Eiri Ohtani, IDC Europe Regional Co-ordinator, shared with the audience in Budapest three key observations of the STRENGTH report:
- Importance of effective detention monitoring. The STRENGTH project’s methodology combined gathering data about detention conditions while also assisting individuals in detention, with a team composed of lawyers and torture rehabilitation specialists. Because of their multi-disciplinary approach, they were able to monitor whether victims of torture were detained and in what conditions and also challenge their detention where possible. The project’s outcome demonstrates that monitoring not only promotes rights and dignity of individuals caught in immigration detention, but also identifies gaps in practice and presents constructive learning points for the detaining authorities.
- Governments face a huge challenge in developing effective screening tools to prevent detention of people in vulnerable situations, such as victims of torture. Our members often find vulnerable individuals in detention and struggle to secure their release, reflecting how the presumption of liberty is regularly not upheld. Judging by the reports we receive, Hungary and Bulgaria are certainly not alone in this. The STRENGTH project’s observation that in both countries ‘persons suffering from post-traumatic stress disorder, including primary torture victims, can be found in detention in the same proportion as in open facilities’ is a clear indication that, despite the recast Reception Conditions Directive, there is in practice no safeguard preventing detention of vulnerable individuals.
- The vital importance of community-based alternatives to detention. By screening individuals’ vulnerabilities, the authorities should consider which placement option is most appropriate for them. Those in situations of vulnerabilities should be placed in a supportive and appropriate environment outside detention where they are able to access treatment and other services and are able to engage with the refugee or immigration determination process. The STRENGTH project shows the damaging impact of detention on victims of torture. The prison-like environment of detention can trigger re-traumatisation. Detention creates a barrier for individuals to access information and specialist care. Detention is not a place for them.

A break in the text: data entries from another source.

ZrSeTe, neutral Te-on-Se antisite in a sheet, 48-atom cell; r2SCAN meta-GGA; thickness t measured between outermost atomic centres 3.660 Å; average outward movement of the atoms coordinating the defect site 0.025 Å; max. displacement of host atoms 0.053 Å
CdMn2Br6, neutral Cd vacancy in a sheet, 36-atom cell; DFT (PBEsol); thickness t measured between outermost atomic centres 3.099 Å; average outward movement of the atoms coordinating the defect site 0.046 Å; max. displacement of host atoms 0.135 Å
Cu2Sb2Se5, neutral Se vacancy (next to 2 Cu) in a sheet, 36-atom cell; r2SCAN meta-GGA; thickness t measured between outermost atomic centres 5.941 Å; average outward movement of the atoms coordinating the defect site 0.359 Å; max. displacement of host atoms 0.384 Å
ordered SnS1.5Te0.5, neutral Te monovacancy in a sheet, supercell size: 36 atoms; r2SCAN meta-GGA; thickness t measured between outermost atomic centres 3.876 Å; average outward movement of the atoms coordinating the defect site 0.288 Å; max. displacement of host atoms 0.349 Å
ordered HfS0.5Se1.5, neutral Se monovacancy (site 2 of 3) in a sheet, supercell size: 36 atoms; r2SCAN meta-GGA; thickness t measured between outermost atomic centres 3.439 Å; average outward movement of the atoms coordinating the defect site 0.381 Å; max. displacement of host atoms 0.408 Å
SbS2, Se substitutional on S (next to 1 Sb) in a sheet, substituted fraction x = 1/20; HSE06 hybrid DFT; thickness t measured between outermost atomic centres 2.578 Å; mean separation between the doped site and its nearest neighbour (NN) 2.539 Å
Mo2WS5Te, neutral S monovacancy (site 5 of 5) in a sheet, supercell size: 27 atoms; HSE06 hybrid DFT; thickness t measured between outermost atomic centres 3.551 Å; average outward movement of the atoms coordinating the defect site -0.021 Å; max. displacement of host atoms 0.076 Å
Ga3TeSeS, Al substitutional on Ga (next to 1 Ga, 1 S and 2 Te) in a sheet, doped with 8.33% aluminum; HSE06 hybrid DFT; thickness t measured between outermost atomic centres 4.973 Å; average distance from the dopant site to its 4 nearest neighbors 2.493 Å; areal strain based on area per atom -0.015 %
Bi2O2BrI, neutral I-on-Br antisite in a sheet, 24-atom cell; r2SCAN meta-GGA; thickness t measured between outermost atomic centres 6.262 Å; average outward movement of the atoms coordinating the defect site -0.003 Å; max. displacement of host atoms 0.010 Å
GeTe, Se substitutional on Te in a sheet, doped with 6.25% selenium; HSE06 hybrid DFT; thickness t measured between outermost atomic centres 1.578 Å; average distance from the dopant site to its 3 nearest neighbors 2.556 Å; areal strain based on area per atom -0.802 %
PtHf3S8, neutral Hf monovacancy (site 1 of 2) in a sheet, supercell size: 36 atoms; r2SCAN meta-GGA; thickness t measured between outermost atomic centres 3.086 Å; average outward movement of the atoms coordinating the defect site -0.071 Å; max. displacement of host atoms 0.163 Å
TiSrF6, (110) surface slab, ca. 9 Å thick, in the ordered crystal's own setting, outermost F sites occupied by H; DFT (PBEsol); thickness t measured between outermost atomic centres 8.853 Å; distance from a substituted site to the nearest host atom in the film 1.718 Å
MgSb2F8, neutral Sb monovacancy in a sheet, supercell size: 33 atoms; r2SCAN meta-GGA; thickness t measured between outermost atomic centres 3.518 Å; average outward movement of the atoms coordinating the defect site 0.105 Å; max. displacement of host atoms 1.717 Å
CuC3NH4I [P-1], sheet, 1 layer; HSE06+D3; thickness t measured between outermost atomic centres 5.268 Å; lattice parameter along the a axis 4.236 Å; b lattice parameter 9.013 Å
MnAsS4, neutral Mn monovacancy in a sheet, supercell size: 36 atoms; r2SCAN meta-GGA; thickness t measured between outermost atomic centres 2.875 Å; average outward movement of the atoms coordinating the defect site 0.197 Å; max. displacement of host atoms 0.214 Å
AgBSe2, neutral Ag-on-Se antisite (3-fold site) in a sheet, 32-atom cell; DFT (PBEsol); thickness t measured between outermost atomic centres 3.973 Å; average outward movement of the atoms coordinating the defect site 0.045 Å
RhBiBr6, neutral Rh monovacancy in a sheet, supercell size: 32 atoms; r2SCAN meta-GGA; thickness t measured between outermost atomic centres 3.578 Å; average outward movement of the atoms coordinating the defect site 0.326 Å; max. displacement of host atoms 0.464 Å
RhPoBr, neutral Rh vacancy in a sheet, 36-atom cell; HSE06 hybrid DFT; thickness t measured between outermost atomic centres 3.073 Å; average outward movement of the atoms coordinating the defect site 0.064 Å; max. displacement of host atoms 0.261 Å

We also had a number of interesting conversations with participants on the day.
For example, several people independently raised the question of whether civil society organisations’ efforts to monitor places of immigration detention and improve detention conditions could unintentionally normalise the state practice of detention itself. Monitoring can potentially act as a “seal of approval” for the states, that their detention practice is acceptable.
During the expert panel discussion, there was a lively debate over whether alternatives to detention can really “work” for transit populations in a country with poor reception and integration conditions. In the same context, a question was asked as to what extent regional harmonisation of reception and integration conditions can challenge the present binary of “destination” vs “transit” countries, with an impact on future migration patterns. We also noted the importance being sensitive to differences of needs and plans among people who are grouped together as “transit populations”.

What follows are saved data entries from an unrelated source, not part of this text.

[r2SCAN meta-GGA] Ca2MgGa6 (P-3m1): abs(CQ) for Mg = 1.39 MHz, highest nuclear quadrupole resonance frequency of magnesium = 0.416 MHz, Vzz at the Ga nucleus = -4.39 ×10²¹ V/m², Ga quadrupolar asymmetry parameter ηQ = 0.60, abs(CQ) for Ga = 18.1 MHz, highest nuclear quadrupole resonance frequency of gallium = 9.59 MHz
[r2SCAN meta-GGA] AuSb₂As (R-3m, rhombohedral): abs(CQ) for As = 4.61 MHz, highest nuclear quadrupole resonance frequency of arsenic = 2.30 MHz
[r2SCAN+rVV10] NaInGe2Cl8 (P-1): abs(CQ) for In = 196 MHz, highest nuclear quadrupole resonance frequency of indium = 32.4 MHz, Vzz at the Ge nucleus = -11.6 ×10²¹ V/m², Ge quadrupolar asymmetry parameter ηQ = 0.21, abs(CQ) for Ge = 55.2 MHz, highest nuclear quadrupole resonance frequency of germanium = 9.16 MHz
[r2SCAN+rVV10] Rb₂PdI₂Cl₂ (Pmm2, orthorhombic): abs(CQ) for Cl = 28.7 MHz, highest nuclear quadrupole resonance frequency of chlorine = 14.4 MHz
[r2SCAN meta-GGA] CaLaPd₄Al₂ (P-6m2, hexagonal): abs(CQ) for La = 63.4 MHz, highest nuclear quadrupole resonance frequency of lanthanum = 13.6 MHz, Vzz at the Al nucleus = 3.49 ×10²¹ V/m², Al quadrupolar asymmetry parameter ηQ = 0.00, abs(CQ) for Al = 12.4 MHz, highest nuclear quadrupole resonance frequency of aluminum = 3.71 MHz
[r2SCAN+U] Sr₂HfVO₆ (C2/m, monoclinic): abs(CQ) for Hf = 704 MHz, highest nuclear quadrupole resonance frequency of hafnium = 150 MHz, Vzz at the V nucleus = 5.89 ×10²¹ V/m², V quadrupolar asymmetry parameter ηQ = 0.16, abs(CQ) for V = 7.41 MHz, highest nuclear quadrupole resonance frequency of vanadium = 1.58 MHz
[r2SCAN+rVV10] RbLiBeI4 (P21/m): abs(CQ) for Li = 0.082 MHz, highest nuclear quadrupole resonance frequency of lithium = 0.042 MHz, Vzz at the Be nucleus = 0.142 ×10²¹ V/m², Be quadrupolar asymmetry parameter ηQ = 0.29, abs(CQ) for Be = 0.182 MHz, highest nuclear quadrupole resonance frequency of beryllium = 0.092 MHz
[r2SCAN meta-GGA] Mg₂TiIn₄ (I4/mmm, tetragonal): abs(CQ) for Ti = 2.33 MHz, highest nuclear quadrupole resonance frequency of titanium = 0.500 MHz, Vzz at the In nucleus = -14.0 ×10²¹ V/m², In quadrupolar asymmetry parameter ηQ = 0.74, abs(CQ) for In = 261 MHz, highest nuclear quadrupole resonance frequency of indium = 41.5 MHz
[r2SCAN+rVV10] C₄H₁₄Br₂N₂ (P2₁/c, monoclinic): abs(CQ) for Br = 25.7 MHz, highest nuclear quadrupole resonance frequency of bromine = 14.1 MHz
[r2SCAN meta-GGA] Hf2InB2 (Cmmm): abs(CQ) for In = 85.6 MHz, highest nuclear quadrupole resonance frequency of indium = 13.9 MHz, Vzz at the B nucleus = 0.56 ×10²¹ V/m², B quadrupolar asymmetry parameter ηQ = 0.25, abs(CQ) for B = 0.554 MHz, highest nuclear quadrupole resonance frequency of boron = 0.280 MHz
[r2SCAN meta-GGA] ordered Ba₀.₅Sr₀.₅AuP (P-3m1, trigonal): abs(CQ) for Sr = 7.92 MHz, highest nuclear quadrupole resonance frequency of strontium = 1.32 MHz, Vzz at the P nucleus = -6.92 ×10²¹ V/m², P quadrupolar asymmetry parameter ηQ = 0.00
[r2SCAN meta-GGA] MnCoAlB₂ (Amm2, orthorhombic): abs(CQ) for Co = 21.0 MHz, highest nuclear quadrupole resonance frequency of cobalt = 4.43 MHz, Vzz at the Al nucleus = -1.19 ×10²¹ V/m², Al quadrupolar asymmetry parameter ηQ = 0.02, abs(CQ) for Al = 4.21 MHz, highest nuclear quadrupole resonance frequency of aluminum = 1.26 MHz
[r2SCAN meta-GGA] CaAu₂GaGe (P4/nmm, tetragonal): abs(CQ) for Ga = 7.96 MHz, highest nuclear quadrupole resonance frequency of gallium = 3.98 MHz, Vzz at the Ge nucleus = 1.04 ×10²¹ V/m², Ge quadrupolar asymmetry parameter ηQ = 0.00, abs(CQ) for Ge = 4.91 MHz, highest nuclear quadrupole resonance frequency of germanium = 0.819 MHz
[r2SCAN+rVV10] SrCa2GaN (P4/mmm): abs(CQ) for Ca = 10.2 MHz, highest nuclear quadrupole resonance frequency of calcium = 2.19 MHz, Vzz at the Ga nucleus = -6.48 ×10²¹ V/m², Ga quadrupolar asymmetry parameter ηQ = 0.89, abs(CQ) for Ga = 26.8 MHz, highest nuclear quadrupole resonance frequency of gallium = 15.0 MHz
[r2SCAN+rVV10] Ca₃Cu₂Ge₂P₄ (P-3m1, trigonal): abs(CQ) for Ge = 19.1 MHz, highest nuclear quadrupole resonance frequency of germanium = 3.18 MHz
[r2SCAN meta-GGA] Zr3TiAs2 (Immm): abs(CQ) for As = 8.14 MHz, highest nuclear quadrupole resonance frequency of arsenic = 4.09 MHz
[r2SCAN meta-GGA] Sc₂Ga₂Te (R-3m, rhombohedral): abs(CQ) for Ga = 2.83 MHz, highest nuclear quadrupole resonance frequency of gallium = 1.42 MHz, Vzz at the Te nucleus = 2.28 ×10²¹ V/m², Te quadrupolar asymmetry parameter ηQ = 0.00
[r2SCAN+U] CaCuPdF₆ (P4₂nm, tetragonal): abs(CQ) for Cu = 157 MHz, highest nuclear quadrupole resonance frequency of copper = 79.3 MHz
[r2SCAN meta-GGA] Sc₂Pd₂Zn (Immm, orthorhombic): abs(CQ) for Pd = 230 MHz, highest nuclear quadrupole resonance frequency of palladium = 67.2 MHz, Vzz at the Zn nucleus = 8.37 ×10²¹ V/m², Zn quadrupolar asymmetry parameter ηQ = 0.67, abs(CQ) for Zn = 24.7 MHz, highest nuclear quadrupole resonance frequency of zinc = 6.90 MHz
[r2SCAN meta-GGA] K₃Mg₂SbO₆ (C2/m, monoclinic): abs(CQ) for Sb = 48.8 MHz, highest nuclear quadrupole resonance frequency of antimony = 14.6 MHz
[r2SCAN+rVV10] Ba₂MnScTe₅ (Cmc2₁, orthorhombic): abs(CQ) for Sc = 5.91 MHz, highest nuclear quadrupole resonance frequency of scandium = 1.15 MHz
[r2SCAN meta-GGA] BaSr₂Ga (Cmcm, orthorhombic): abs(CQ) for Sr = 23.4 MHz, highest nuclear quadrupole resonance frequency of strontium = 3.80 MHz, Vzz at the Ga nucleus = -3.56 ×10²¹ V/m², Ga quadrupolar asymmetry parameter ηQ = 0.98, abs(CQ) for Ga = 14.7 MHz, highest nuclear quadrupole resonance frequency of gallium = 8.46 MHz
[r2SCAN meta-GGA] Hf₂InC MAX phase: abs(CQ) for In = 487 MHz, highest nuclear quadrupole resonance frequency of indium = 81.1 MHz, Vzz at the C nucleus = 0.23 ×10²¹ V/m², C quadrupolar asymmetry parameter ηQ = 0.00
[r2SCAN meta-GGA] HoNiGa₂ (Cmcm, orthorhombic): abs(CQ) for Ga = 26.3 MHz, highest nuclear quadrupole resonance frequency of gallium = 13.2 MHz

As the flow of people is expected to continue into Europe for the foreseeable future, so does the work of protection for the new arrivals, regardless of whether they have been granted secure immigration status or not. The situation on the ground is changing daily and we see more and more examples where the action of one state causes a chain reaction in another. These conditions make it more difficult for us to think of national solutions. There is no better time for civil society organisations across borders to explore short-term and long-term regional and sub-regional solutions that minimise the states’ use of detention.